Air Plasma-Sprayed Yttria and Yttria-Stabilized Zirconia Thermal Barrier Coatings Subjected to Calcium-Magnesium-Alumino-Silicate (CMAS)

Yttria (Y 2 O 3 ) and zirconia (ZrO 2 ) stabilized by 8 and 20 wt.%Y 2 O 3 thermal barrier coatings (TBCs) subjected to calcium-magnesium-alumino-silicate (CMAS) have been investigated. Free-standing Y 2 O 3 , 8 and 20 wt.%YSZ coatings covered with synthetic CMAS slurry were heated at 1300 °C in air for 24 h in order to assess the effect of Y 2 O 3 on the corrosion resistance of the coatings subjected to CMAS. The microstructures and phase compositions of the coatings were characterized by SEM, EDS, XRD, RS, and TEM. TBCs with higher Y 2 O 3 content exhibited better CMAS corrosion resistance.
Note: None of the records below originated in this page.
DFT results

vdW-DF-cx gives W4S5Te3 [P3m1] (+1% uniaxial strain along [1-100]) a total energy per atom referenced to zero strain of 0.647 meV per atom and a uniaxial stress σ (positive in tension) of 1.378 GPa.

Measurements on ScB2 (P6/mmm) find a volume of 10.08 Å³/atom (diffraction). RPBE gives AlB2-type ScB₂ a volume of 10.2 Å3/atom.

MACE-MPA-0 (machine-learned potential) predicts that NbCu₄Li₃O₈ [C2/m, monoclinic] (uniaxial strain ∥ [001]: +2.4%, transverse dimensions constant) has a total energy per atom referenced to zero strain of 2.993 meV per atom and a uniaxial stress σ (positive in tension) of 3.788 GPa.

AM05 gives V₃TaC₄ [Pm3̄m, cubic] a calculated band-gap energy of 0.00 eV.

HSE06@PBE predicts that La₂SSe₂ [P6̄m2, hexagonal] (+2.4% (101̄0) biaxial strain, out-of-plane dimension fixed) has a calculated lowest direct bandgap of 2.438 eV.

When Ag2O (Pn-3m) is measured, the band gap is 1.2 eV (300 K). hybrid DFT (HSE06) gives cuprite-type Ag₂O a calculated lowest direct bandgap of 1.176 eV.

PW91 gives AgYNa₂Br₆ [Fm3̄m, cubic] (remark: doubtful: it includes the strain energy of another functional's geometry) an enthalpy of formation of -1.43 eV per atom.

PBEsol+D3(BJ) gives La₄O₃S₃ [P2/m, monoclinic] (pressurized to 4.5 GPa) an electron effective mass of 0.81 mₑ.

DFT (PBE) predicts that V₄CN₃ [Pm3̄m, cubic] has a bulk modulus of 314 GPa.

PW91 predicts that TiTaNbCo9 [P4mm] (+2% biaxial strain in the (001) plane, other dimensions held) has a D(E) averaged from about 0.4 eV below to about 0.4 eV above EF of 1.283 states/eV per atom, a total energy per atom referenced to zero strain of 14.84 meV per atom and a mean in-plane stress (negative in compression) of 9.444 GPa.

DFT (r2SCAN) gives ordered Hf₀.₅Zr₀.₅SiO₄ [I4̄m2, tetragonal] a calculated lowest direct bandgap of 5.657 eV.

DFT (PBEsol) gives InSe [I4/mcm] a lowest zone-centre optic mode frequency (negative when imaginary) of -43.58 cm⁻¹.

DFT (PBE) predicts that La2ScFeO6 [R-3] has a maximum local spin moment of 3.884 μ_B.

DFT (PBE) gives ordered In₀.₅Al₀.₅P₀.₅Sb₀.₅ [Pmm2, orthorhombic] (lattice fixed to that of InAlAsSb) a mean nearest-neighbor separation of 2.603 Å and an average distance from the P site to its 4 nearest neighbors of 2.593 Å.

DFT (PBE) gives MnNaAsO₄ [Pnma, orthorhombic] (+3.6% shear, axes [010] and [100]) (remark: not the ground state) a maximum local spin moment of 4.094 μ_B, a total energy per atom referenced to zero strain of 1.303 meV per atom and a τ_shear of 0.849 GPa.

DFT (PBEsol) gives ordered Mg₀.₂₅Cd₀.₂₅Zn₀.₅S [P3m1, trigonal] (-1.5% (0001) biaxial strain) a calculated band-gap energy of 1.59 eV.

As measured, CdS (F-43m) has a highest zone-centre phonon of 246 cm⁻¹ (film, 4.1 nm, 100 K, in situ resonant Raman). DFT (PBE) gives zinc-blende CdS [F-43m] (+0.75% uniaxial strain along [111]) (remark: without LO-TO splitting) a highest phonon wavenumber at q = 0 (without LO–TO splitting) of 217 cm⁻¹.

PET-MAD-S 1.6 (machine-learned potential) gives Tl₂As₂HfS₆ [P3̄, trigonal] an elastic stiffness c44 of 9.92 GPa, a νH of 0.298, a longitudinal wave speed cL in a polycrystal of 3.073 km/s, a shear sound speed (polycrystalline) of 1.647 km/s and a Debye temperature from elastic constants of 184.7 K.

In the lab, Mg0.5Zn0.5O (alloy, P63mc) shows a band gap of 4.5 eV (film). DFT (PBEsol) predicts that ordered Mg₀.₅Zn₀.₅O [P3m1, trigonal] (+3% (0001) biaxial strain) has a calculated lowest direct bandgap of 1.678 eV.

Experimentally, LaNiBN (P4/nmm) has a band gap of 0 eV (a metal, no gap). DFT (r2SCAN) predicts that LaNiBN [P4/nmm] has a calculated band-gap energy of 0.00 eV.

As measured, unstrained AlN (P63mc) has a volume of 10.43 Å³/atom (diffraction). PBE+D3(BJ) gives wurtzite AlN (+1.6% (101̄0) biaxial strain) a volume of 10.6 Å3/atom.

DFT (r2SCAN) predicts that cubic perovskite CdCsF₃ [Pm3̄m, cubic] has a volume of 18.1 Å3/atom.

PET-OMAD-S (machine-learned potential) gives CaAu2ZrSe4 [I-4m2] a lowest zone-centre optic mode frequency (negative when imaginary) of -81.29 cm⁻¹.

MACE-MPA-0 (machine-learned potential) gives NbHfP₂ [P6̄m2, hexagonal] (-0.75% uniaxial deformation along [11̄00]) a volume of 16.7 Å3/atom.

When PbCsCl3 (Pm-3m) is measured, the bulk modulus is 20.5 GPa (cubic perovskite, 323 K, adiabatic, from single-crystal constants, pulse ultrasonic elastic constants). DFT (PBEsol) gives alpha-PbCsCl₃ a bulk modulus of 25 GPa.

DFT (PBEsol) predicts that AlInO₃ [P6₃/mmc, hexagonal] (+0.5% uniaxial deformation along [0001]) has a lattice parameter along the a axis of 3.251 Å, a lattice parameter c of 11.97 Å, a mass density of 5.756 g/cc, a mean nearest-neighbor separation of 1.942 Å, a smallest first-neighbour distance of indium of 2.176 Å and a longest center-to-vertex distance in the In coordination polyhedron of 2.176 Å.

DFT (r2SCAN) predicts that TiNaAs [P4/nmm, tetragonal] has a calculated band-gap energy of 0.00 eV.

WC gives TaNb3VN5 [R3m] a D(E) averaged from about 0.2 eV below to about 0.2 eV above EF of 0.555 states/eV per atom.

WC predicts that Bi₂Sn₂Ni₃ [C2/m, monoclinic] (+1.5% (001) biaxial strain) has a D(E) averaged from about 0.2 eV below to about 0.2 eV above EF of 0.497 states/eV per atom, a total energy per atom referenced to zero strain of 3.631 meV per atom and a mean in-plane stress (negative in compression) of 1.941 GPa.

DFT (LDA) predicts that Rh₃Hf [Pm3̄m, cubic] (-3.6% (001) biaxial strain, out-of-plane dimension fixed) has a D(E) averaged from about 0.2 eV below to about 0.2 eV above EF of 0.836 states/eV per atom and a Fermi velocity averaged over the Fermi surface of 4.591 10⁵ m/s.

PET-OMat-S (machine-learned potential) predicts that CoIr₇Ti₄ [C2/m, monoclinic] has a bulk modulus of 233 GPa.

DFT (PBEsol) gives MoN [P6₃/mmc, hexagonal] (-0.8% (0001) biaxial strain) (remark: without LO-TO splitting) a highest phonon wavenumber at q = 0 (without LO–TO splitting) of 623 cm⁻¹.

Phase transformation of ZrO 2 from tetragonal (t) to monoclinic (m) occurred during the interaction of 8YSZ TBCs and CMAS, due to the depletion of Y 2 O 3 in the coating. Some amounts of original c -ZrO 2 still survived in 20YSZ TBCs along with a small amount of m -ZrO 2 that appeared after reaction with CMAS. Furthermore, Y 2 O 3 coating was found to be particularly highly effective in resisting the penetration of molten CMAS glass at high temperature (1300 °C). This may be ascribed to the formation of sealing layers composed of Y-apatite phase [based on Ca 4 Y 6 (SiO 4 ) 6 O and Y 4.67 (SiO 4 ) 3 O] by the high-temperature chemical interactions of Y 2 O 3 coating and CMAS glass.